The Valuable 500
Client: The Valuable 500
Product: The Valuable 500
Title: Diversish
Media: Online
Country: United Kingdom
Date Of Campaign: January 2019
Background: The Valuable 500 is a business to business disability inclusion initiative. Its goal is to convince private sector influential companies to make disability their business priority: something very few of them want to do. The company tasked the agency with creating an advertising campaign to convince business leaders at The World Economic Forum in Davos to put disability on their board agendas.
Idea: We created a word to describe companies that claim to care about diversity but ignore disability. DIVERSish. To illustrate the most common types of diversish behaviour, we created a campaign that exposed the toe-curling reality of selective inclusivity in business. In a series of fictional interviews, high-flying business leaders are receiving an award that recognises the true value of their commitment to diversity and inclusion. Presenter Chris interviews the winners and asks them to describe the ways their organizations have considered the needs of people with disabilities. Responses range from dismissive to unintentionally offensive. When pressed on the issue they have no answer or fumble for an inadequate corporate response. The message reads: “90% of companies claim to prioritise diversity, only 4% prioritise disability.” Followed by the line: “Stop being #diversish, join thevaluable500.com”This campaign was aimed at high-profile executives of influential private sector companies. The goal was to convince them to make disability their business priority. Our message was straightforward: if disability is not on your agenda, neither is diversity. The campaign was commissioned specifically to be launched at the World Economic Forum in Davos. The WEF officials loved it. But didn’t allow to show or mention it. In under 24 hours we dveloped a plan B. We hyper-targeted the delegates with the film on social media, then retargeted them with messages from disability activists. And even when the delegates left Davos, we continued targeting them with additional reasons to sign up.

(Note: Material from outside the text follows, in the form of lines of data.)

First-principles data

Pd (Fm-3m), Ir substituting for Pd, 1 in 27 by DFT (PBEsol) -> substitutional energy 0.5 eV
IrPtSi2 (Pmn21), As substituting for Si (site 1 of 2), 1 in 16 by DFT (PBE) -> substitutional energy 1.3 eV
Ga2Al2As3Sb (Pmm2, No. 25), point defect Se(Sb), 1 in 4 by DFT (PBE) (remark: doubtful: it includes the strain energy of another functional's geometry) -> substitutional energy -0.4 eV
Ga5AlSb6 (P1, No. 1), point defect Mg(Ga) (site 5 of 5), 1 in 10 by optB88-vdW (remark: doubtful: it includes the strain energy of another functional's geometry) -> substitutional energy 0.1 eV
baddeleyite-type TaNO, point defect F(O), 1 in 8 by SCAN (remark: doubtful: it includes the strain energy of another functional's geometry) -> substitutional energy 0.7 eV
α-silicon nitride, point defect C(N) (site 2 of 4), 1 in 16 by SevenNet-l3i5 (machine-learned potential) -> substitutional energy 3.5 eV
Cs2PtC2 (P-3m1, No. 164), point defect Ir(Pt), 1 in 6 by DFT (PBEsol) (remark: doubtful) -> substitutional energy 1.8 eV
β-indium monoselenide (P63/mmc, No. 194), point defect I(Se), 1 in 16 by SevenNet-0+D3(BJ) (machine-learned potential) -> substitutional energy -0.1 eV
2H-WSSe (P63mc, No. 186), point defect Br(Se), 1 in 8 by MACE-MPA-0+D3(BJ) (machine-learned potential) -> substitutional energy 0.5 eV
InGaAl2O6 (R3, No. 146), point defect Sn(In), 1 in 4 by SevenNet-0+D3(BJ) (machine-learned potential) -> substitutional energy 0.4 eV
MgTiO3 (C2/m), P substituting for O (3-fold site), 1 in 18 by DFT (PBE) (remark: doubtful: it includes the strain energy of another functional's geometry) -> substitutional energy 7.0 eV
PdTeSe (P3m1, No. 156), point defect P(Se), 1 in 9 by PET-OMAD-S (machine-learned potential) -> substitutional energy 0.5 eV
ordered AlP0.5As0.5 (P-4m2, No. 115), point defect Te(P), 1 in 8 by DFT-LDA (remark: doubtful: it includes the strain energy of another functional's geometry) -> substitutional energy 1.3 eV
TiMoTe4 (P-6m2, No. 187), point defect Sc(Mo), 1 in 4 by rev-vdW-DF2 (remark: doubtful) -> substitutional energy -0.7 eV
strontium lanthanum gallate (I4mm, No. 107), point defect Si(Ga), 1 in 5 by DFT (PBEsol) -> substitutional energy -0.9 eV
L10 NiCu, point defect Mo(Cu), 1 in 16 by PET-OMat-S (machine-learned potential) -> substitutional energy -0.4 eV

Results: In the last ten years of tireless campaigning the #Valuable has only managed to recruit one multinational to their cause. Within ten days of the ‘DIVERSish' launch, 51 private sector multinational companies have signed up to The Valuable500 and the list keeps growing. The likes of Microsoft, Virgin Media, Barclays, Boeing, Sainsburys, Fujitsu, Accenture, among them. Importantly ‘Diversish’ isn’t just an endline for our film. It is a greater idea for activists everywhere, an expression to confront the injustice of disability exclusion. Until now, the world’s most powerful business leaders have never been confronted in a way that left them no option but to rethink their diversity agendas. ‘DIVERSish’ has given a name to their decades-long procrastination. They can’t cancel their current Diversity & Inclusion initiatives. But they can’t continue ignoring disabled people either, not without being called out and labeled diversish.